List every college that has expressed interest in Jordan Getzelman, according to the article about him below.

Provided passage:
+++

Ever since he was 10 years old, since travel leagues became popular and he began to receive national exposure in his favorite sport, Prairie Ridge's Jordan Getzelman felt baseball was his future.

The budding center fielder who produced a .465 batting average last spring has been a presence since he earned all-tournament recognition in USSSA World Series events at age 11 and 15. A junior, he already has been focusing on college baseball. National powers LSU and Stanford have expressed interest. So have Michigan, Northwestern and Central Michigan.

Nobody seemed interested in Getzelman as a football player--not until now. Not until the 6-1, 215-pound running backreceiver emerged as one of the leaders in Prairie Ridge's drive to the Class 6A championship. He rushed 26 times for 175 yards and two touchdowns in a 35-14 victory over Peoria Richwoods to cap a 13-1 season.

"He had a phenomenal season," coach Chris Schremp said. "He did so much for our team. He snapped on punts and field goals, returned punts and kickoffs, was our leading rusher (1,394 yards, 28 touchdowns) and our leading receiver (20 catches, 429 yards). He did it all for us."

Now Getzelman admits, it might be a mistake to write off football with another year ahead of him. If he could improve his burst of speed, from 4.8 to 4.6 or 4.5, Schremp believes he could attract Division I recruiters. Getzelman already is entertaining the possibility.

"I have been playing at a higher level of baseball for a longer time than football," he said. "But football has taken off for me now. I used to have more love for baseball. But winning a state title in football has been something special."

+++

Information shown:
First-principles data

Formula & Symmetry & Case & Functional & Result & measured \\
\hline
LuAu & Pm-3m, no. 221 & at the lattice parameters of MgAu & PBEsol & D(E) averaged from about 0.2 eV below to about 0.2 eV above E$_{F}$ 0.529 states/eV per atom; mean Fermi velocity ⟨v$_{F}$⟩ 7.169 10⁵ m/s; free-carrier plasma energy averaged over all directions 6.723 eV; direction-averaged ρλ 8.753 10⁻¹⁶ Ω m² & - \\
WC-type NbN & P-6m2, no. 187 & at p = 12 GPa & PBE & calculated electronic band gap 0.00 eV & NbN (Fm-3m) at ambient pressure: band gap = 0 eV (a metal, no gap) \\
Mn$_{5}$SbO$_{12}$ & C2/m, no. 12 & (001) in-plane biaxial strain of +3.6% & MACE-MPA-0+D3(BJ) (machine-learned potential) & strain energy 30.43 meV/atom; average in-plane stress (tensile positive) 10.18 GPa & - \\
HgZnSe2 & R3m & +2.4% biaxial strain in the (11-20) plane, other dimensions held & PET-MAD-S 1.6 (machine-learned potential) & strain energy 11.23 meV/atom; average in-plane stress (tensile positive) 2.708 GPa & - \\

+++

Answer to this problem: LSU, Stanford, Michigan, Northwestern and Central Michigan.